# ASSIGNMENT
Pick out the lines in the listing below that contain the word "constant" and copy them.

# INFORMATION SHOWN
== Segment start ==
Calculated properties

[HSEsol] BeZn3S2Se2 (Cmm2), neutral Be vacancy, 32-atom cell (remark: doubtful): cell spin magnetic moment = 0.250 μ_B, maximum site-projected spin moment = 0.033 μ_B
[hybrid DFT (HSE06)] ordered Ta0.5Nb0.5Mo (P4/mmm), substitutional W impurity at the Mo site (WMo), 25% W-doped: D(E) averaged from about 0.4 eV below to about 0.4 eV above EF = 0.615 states/eV per atom
[DFT (PBEsol)] IrZn2Ge (P63/mmc), (0001) surface, 12.3 Å film: work function Φ = 4.0 eV
[hybrid DFT (HSE06)] In7AlAs8 (R3m), neutral As vacancy (site 8 of 8), 48-atom cell (remark: doubtful: a hybrid seldom loses a moment, so this one has probably kept a false state from its start): computed largest gap near EF = 0.371 eV, computed energy gap between occupied and unoccupied states = 0.000 eV, cell spin magnetic moment = 0.000 μ_B, maximum site-projected spin moment = 0.001 μ_B
[DFT (PBEsol)] MgSbSe2Br (C2/m), (110) surface, 11.3 Å film: computed electronic band gap = 1.6 eV
[DFT (r2SCAN)] Ca6YSe8 (Fm-3m), neutral Se-site vacancy (VSe) (6-fold site), 30 atoms/cell: D(E) averaged from about 0.4 eV below to about 0.4 eV above EF = 0.007 states/eV per atom
[hybrid DFT (HSE06)] Al4GeSiO10 (Amm2), neutral H at an interstitial site (H_i), 48 atoms/cell: computed largest gap near EF = 5.303 eV, computed energy gap between occupied and unoccupied states = 0.000 eV
[PBEsol+D4] ordered MgSe0.5Te0.5 (R-3m) (remark: without LO-TO splitting): highest Γ-point phonon frequency = 309 cm^-1
[DFT (PBEsol)] TiPt9Pd2 (P4/mmm), substitutional Ag impurity at the Pd site (AgPd), 1/4 substitution: D(E) averaged from about 0.4 eV below to about 0.4 eV above EF = 1.033 states/eV per atom
[DFT (r2SCAN)] Cs3ClBr2 (P-3m1), neutral Cs vacancy (next to 3 Br and 3 Cl), 24-atom cell: computed largest gap near EF = 5.143 eV, computed energy gap between occupied and unoccupied states = 0.000 eV
[DFT (LDA)] TiCl2I (Cmcm) (remark: doubtful: the cell's symmetry or starting geometry may have kept it from a lower structure): D(E) averaged from about 0.4 eV below to about 0.4 eV above EF = 1.188 states/eV per atom, electron spin polarization in an energy window around EF = 11.86 %, maximum site-projected spin moment = 0.119 μ_B
[OFR2] ScPt2Zn (P4/mmm): D(E) averaged from about 0.2 eV below to about 0.2 eV above EF = 0.265 states/eV per atom, mean Fermi velocity ⟨vF⟩ = 7.925 10⁵ m/s
[HSEsol] K4InGa3S8 (P1) (remark: doubtful: it includes the strain energy of another functional's geometry): energy of mixing ΔE_mix (reference states: KInS2 and KGaS2, both in space group Pna21) = 2.111 meV per atom
[HSE12s] Ag2ZrCl6(0001) slab (R-3), t_film = 17.5 Å: electron affinity = 4.2 eV
[HSE03] Fe4PdNi5(110) slab (Pmmm), t_film = 8.2 Å: work function Φ = 4.6 eV
[DFT (PBEsol)] Ir2Co3Ag(11-20) slab (P3m1), t_film = 4.0 Å: D(E) averaged from about 0.2 eV below to about 0.2 eV above EF = 1.229 states/eV per atom, electron spin polarization in an energy window around EF = -22.33 %, maximum site-projected spin moment = 1.928 μ_B
[rev-vdW-DF2+SOC] PuOI (P4/nmm): total magnetic moment per atom = 1.6 μB per atom
[hybrid DFT (HSE06)] Ti4Fe2Ir4Pd2Zn3Ga (Fmm2): D(E) averaged from about 0.4 eV below to about 0.4 eV above EF = 0.195 states/eV per atom
[HISS] I (P2/c): computed largest gap near EF = 1.594 eV, computed energy gap between occupied and unoccupied states = 1.594 eV; vs lab value: I (Cmce): band gap = 1.3 eV
[DFT (LDA)] Y3As2PO12 (C222) (remark: doubtful: it includes the strain energy of another functional's geometry): formation enthalpy = -2.7 eV/atom
[PET-OMat-S (machine-learned potential)] Y6In2N(111) slab (Fm-3m), t_film = 16.6 Å: surface energy γ = 0.9 J m⁻²
[DFT (LDA)] Fe2Si (P-3m1): D(E) averaged from about 0.4 eV below to about 0.4 eV above EF = 0.814 states/eV per atom, electron spin polarization in an energy window around EF = 6.05 %, maximum site-projected spin moment = 2.432 μ_B
[hybrid DFT (HSE06)] Hf5Ti2C7 (C2/m), substitutional Si impurity at the C site (SiC) (site 2 of 4), 1/21 substitution: D(E) averaged from about 0.4 eV below to about 0.4 eV above EF = 0.122 states/eV per atom
[PET-OMAD-S (machine-learned potential)] PtSi2 (Pnnm), Ir substituting for Pt, 1 in 8: energy of substitution = 0.0 eV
- cubic rubidium hexafluorotitanate: r2SCAN+rVV10 magnetic moment per atom 0.0 μB/atom
- Nb1 Si1 Te1 (P4/nmm): DFT-r2SCAN photon-energy span of the hyperbolic band 0.00 eV, chroma C* 4, L* colour parameter 71, a* (+ red, − green) -3, CIE 1976 colour parameter b* -3, lowest principal plasma energy 1.84 eV
- Al1 Si1 Tc1 (I4mm): DFT-r2SCAN heat of formation -0.7 eV atom⁻¹
- Au1 Ca1 Sn1 (F-43m): DFT-PBEsol electrical resistivity of a square nanowire 8 nm wide at 300 K 48.2 μΩ·cm
- CsBrCl2 (R-3m): r2SCAN+rVV10 density 3.70 g/cc, formation energy with respect to competing phases -59 meV per atom, E_coh 2.56 eV atom⁻¹
- Ag1 Ga1 Hg1 Se3 (Cc): r2SCAN+rVV10 density 6.55 g/cc, formation energy with respect to competing phases 21 meV per atom, E_coh 2.92 eV atom⁻¹
- C3 Li3 N9 Th1 (R-3m): DFT-r2SCAN mean atomic volume 13 Å³ per atom
- Au3 Rb1 Te2 (P-3m1): DFT-HSE06 calculated minimum direct band gap 2.52 eV
- Al1 Cu1 Li2 Si2 (P-4m2): DFT-r2SCAN electron-phonon resistivity at 300 K 12 μΩ·cm
- BiI2Cl (Immm): r2SCAN+D4 mean atomic volume 40 Å³ per atom
- Al2 Be2 S5 (C2): DFT-PBEsol calculated E_gap 2.6 eV
- Cu3 K1 S2 (P-3m1), element: K: r2SCAN, harmonic single-axis r.m.s. atomic displacement √⟨u²⟩ of K at T = 298 K (r2SCAN meta-GGA) 0.175 Å
- O7 P1 V1 Zr1 (P2_13): r2SCAN, of the electrons alone, at long wavelengths refractive index (RI) 1.817, birefringence 0.000
- Nb1 Pd1 Si1 (Pnma): r2SCAN+rVV10 heat of formation -0.7 eV atom⁻¹
- germanium diphosphide (Pbam), temperature: 300, bands: hse06, carriers: holes, doping: 19: AMSET without the carriers' screening of phonons (r2SCAN's bands fitted to HSE06's, with spin-orbit coupling) polar optical phonon scattering rate of holes in the pure crystal at 300 K 6.9 per ps, Seebeck coefficient calculated with AMSET at 300 K and a hole concentration of 10¹⁹ cm⁻³ 320 μV K⁻¹
- Ge1 Ir2 La1 Si1 (I4mm): DFT-r2SCAN electron-phonon resistivity at 300 K 17 μΩ·cm
- As2 Ba1 (P2_1/c): DFT-HSE06 calculated E_gap 0.9 eV
- C1 Hf3 N2 (P-3m1): DFT-r2SCAN photon-energy span of the hyperbolic band 0.00 eV, chroma C* 58, L* colour parameter 85, a* (+ red, − green) 2, CIE 1976 colour parameter b* 58, lowest principal plasma energy 7.13 eV
- Cl1 H1 Hf1 (R-3m): r2SCAN+rVV10, from the optical spectrum conduction-electron plasma energy 3.63 eV
- phosphonitrilic chloride (Cmc2_1): r2SCAN+D4 electric field gradient V_zz at the Cl site 28.61 10²¹ V/m², EFG asymmetry parameter η at Cl 0.05, ³⁵Cl NQR frequency 28.27 MHz, ³⁵Cl nuclear quadrupole coupling constant 56.52 MHz
- Na2NiIrH6 (Fm-3m), element: H: a learned potential, harmonic, on a structure that the potential relaxed and DFT didn't MLIP-predicted lowest ω_opt(Γ) (< 0 if imaginary) 187 cm-1, highest Γ-point phonon frequency without LO-TO splitting (machine-learning potential) 1898 cm-1, lowest cell-doubling zone-boundary phonon frequency (MLIP, imaginary modes shown as negative) 83 cm-1, largest imaginary phonon frequency from a machine-learning potential (given as negative, 0 if none) 0 cm-1, highest phonon frequency from a machine-learned interatomic potential 1900 cm-1, average vibrational frequency calculated with a machine-learned force field 697 cm-1
- Li5 N2 Na1 (P6/mmm): DFT-r2SCAN mean atomic volume 12 Å³ per atom; vs observed: Li5 N2 Na1 (Pm): volume 13.75 Å³/atom (diffraction)
- Ba1 S2 Te1 (P-42_1m): r2SCAN+rVV10 heat of formation -1.3 eV atom⁻¹
- B4 Th1 V1 (Pbam): DFT-PBEsol density 8.44 g/cc, density of states at the Fermi level 0.30 per eV per atom
- Ir2Se3 (R-3c): DFT-r2SCAN magnetic moment per atom 0.0 μB/atom
- aluminum thiophosphate (P-42m): optB86b-vdW density 2.01 g/cc
- NaHoTi2O6 (P21/m): DFT-HSE06 (remark: 4f levels left out) calculated E_gap 3.9 eV
- NaLaIrH6 (F-43m): DFT-r2SCAN maximum zone-center phonon frequency without the nonanalytic correction 1832 cm-1, lowest optical phonon frequency 124 cm-1, H vibrational wavenumber (in phase with its own images) 1144 cm-1
- HfO(SO4) (Cmcm): r2SCAN+D4 mean atomic volume 16 Å³ per atom
- Be2 Cl6 Mg1 (C2): r2SCAN+rVV10 density 2.08 g/cc, E_coh 3.76 eV atom⁻¹
- Ca1 Se4 Y2 (P2/m): r2SCAN+rVV10 heat of formation -2.2 eV atom⁻¹
- In4 Mg1 Sc1 (P4/mmm): DFT-PBE heat of formation -0.2 eV atom⁻¹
Calculated properties

Task: estimate the HSE06 result for interstitial Y in diamond cubic Si [Fd-3m] (charge 0, spin 3/2, about Td symmetry, nucleus: Si with 4 Si at 2.30 to 2.35 Å, 4.86 Å from the atom with the most spin, mean of 4 alike) (remark: the ground state is unsure; probably depends on the cell's size; the isotropic part lacks core polarization).
Answer: isotropic ²⁹Si hyperfine parameter A_iso -6.41 MHz and anisotropic part b of the silicon-29 hyperfine interaction (where A∥ = a + 2b) 0.15 MHz

Q: What does rev-vdW-DF2 give for the reaction AlH(CH3)Cl* → AlHCl* + CH3* on Al/Ir-terminated IrAl(110) (remark: this method missed its lab check; a bond is so stretched that an adsorbate may be little more than its pieces)?
A: The forward activation barrier from the adsorbed reactant is 0.80 eV.

Q: What does HSE06 on r2SCAN geometries give for an In atom (bonded to 5 O; 2.57 Å from the defect) at interstitial H (charge -1; as H on metal; nearest metals In at 1.7 Å, Ga at 2.4 Å, In at 2.6 Å, In at 3.1 Å and In at 3.2 Å) in amorphous InGaZnO4 (remark: such values missed their lab check, which had only other elements; a learned potential made the glass; usually not the lowest form at this charge)?
A: The ¹¹⁵In nuclear quadrupole coupling constant (C_Q) is -222 MHz.

Q: What does optB88-vdW//rev-vdW-DF2 give for an adlayer of atomic Cl on Ni-terminated δ-Ni2Si(100) (axes b < a < c) (1.05 nm² cell) (remark: not checked against measurements)?
A: The average formation energy per adsorbate with respect to Cl2 gas, 1.0 adsorbates/nm² is -2.14 eV, the average formation energy per adsorbate with respect to Cl2 gas, 1.9 adsorbates/nm² is -2.10 eV, the average formation energy per adsorbate with respect to Cl2 gas, 3.8 adsorbates/nm² is -2.00 eV, the average formation energy per adsorbate with respect to Cl2 gas, 5.7 adsorbates/nm² is -1.94 eV, the average formation energy per adsorbate with respect to Cl2 gas, 7.6 adsorbates/nm² is -1.91 eV and the average formation energy per adsorbate with respect to Cl2 gas, 8.6 adsorbates/nm² is -1.77 eV.

Task: estimate the TASK result for O on As's site with added H near the interface of Al2O3 on As-terminated In0.5Ga0.5As(001) (4.4 Å into the In0.5Ga0.5As from its upper (001) interface with Al2O3, arsenic-terminated (interface 1)) (remark: one site in one model; a metastable level in HSE06; the same calculation in HSE06 missed its lab check).
Answer: Fermi level position above the In0.5Ga0.5As VBM where the stable charge state changes between +1 and 0 0.25 eV

Task: estimate the r2SCAN+rVV10 result for the reaction Al* + 3 F* + 2 HBr(g) → Al vacancy + AlFBr2(g) + 2 HF(g) at a top Al atom (originally bonded to 3 F and 3 O) on α-Al2O3(0001) slab with a fluorinated surface holding 10.2 F per nm² (on a reconstructed surface, cell area 1.37 nm²) (remark: this method missed its lab check on which materials etch; the starting site has a lower form; the surface has many rebuilt forms, and lower ones may exist).
Answer: ΔE_rxn per atom removed (overall reaction) 5.17 eV

Q: What does LDA give for Y-doped rocksalt GaN with 50% of the cation sites substituted (σ = 0, single SQS configuration, Ga24Y24N48) (remark: the same calculation in r2SCAN+rVV10 missed its lab check)?
A: The ΔE relative to wurtzite is 209.2 meV per formula unit.

Q: What does HSE06 give for As on N's site in beta-Si3N4 [P63/m] (charge -3, spin 1/2, on the N site with 3 Si at a mean 1.74 Å, about C1 symmetry, nucleus: Si with 4 N at 1.71 to 1.75 Å, 3.44 Å from the atom with the most spin) (remark: this charge is never the stable one; the isotropic part lacks core polarization)?
A: The isotropic ²⁹Si hyperfine parameter A_iso is -12.3 MHz and the anisotropic part b of the silicon-29 hyperfine interaction (where A∥ = a + 2b) is -1.18 MHz.

Task: estimate the rev-vdW-DF2 result for the bimolecular surface step on Al/Ni-terminated NiAl(110) that takes Ni(tmeda)Cl2* + AlI2* to Ni(tmeda)Cl* + AlClI2* (tmeda: tetramethylethylenediamine) (remark: further bonds break past the saddle).
Answer: Ni-Cl separation at the saddle point for the dissociating bond 2.42 angstrom, Cl-Al bond length in the transition state (forming bond) 3.05 angstrom, TS imaginary mode frequency with a frozen slab (absolute value) 51 cm-1, total net Bader charge of the adsorbed species in the TS geometry -0.30 e and ΔE_ZPE‡ for the forward reaction -0.01 eV

Q: What does RPBE//rev-vdW-DF2 give for bond cleavage in CH3OH* yielding CH3O* and H* on the (0001) facet of Ru after preadsorption of 1.3 C5H4Et per nm² (1.59 nm² of surface per periodic cell) (remark: not checked against measurements)?
A: The reaction energy E_rxn, non-interacting separate adsorbates is -0.05 eV.

Task: estimate the r2SCAN+rVV10 result for a tetragonal (P42/nmc) ZrO2 supercell with 6.25 Y atoms per 100 cation sites and 1.56 compensating vacancies per 100 O sites, with the dopants filling consecutive cation planes stacked along [001] of the polar phase (Zr30Y2O63 supercell, zero stress) (remark: not checked against measurements).
Answer: computed energy band gap (counting any defect levels) 4.46 eV

Task: estimate the ωB97M-V/SMD//B3LYP-D4 result for the second transition state in the aqueous cleavage of the Si-N bond of SiF3-NH2 (a cluster model of silicon nitride) by OH⁻ (3 further explicit waters, etchant at 1 mol/L, associative path; at this point: 2 H transfers).
Answer: Wiberg bond order (WBO) of the silicon–nitrogen bond to the leaving group 0.85, IAO charge on the central Si atom 1.97 e and partial charge on the leaving nitrogen from intrinsic atomic orbital analysis -1.06 e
== Segment end ==
# RESULT FOR THIS EXERCISE
- phosphonitrilic chloride (Cmc2_1): r2SCAN+D4 electric field gradient V_zz at the Cl site 28.61 10²¹ V/m², EFG asymmetry parameter η at Cl 0.05, ³⁵Cl NQR frequency 28.27 MHz, ³⁵Cl nuclear quadrupole coupling constant 56.52 MHz
A: The ¹¹⁵In nuclear quadrupole coupling constant (C_Q) is -222 MHz.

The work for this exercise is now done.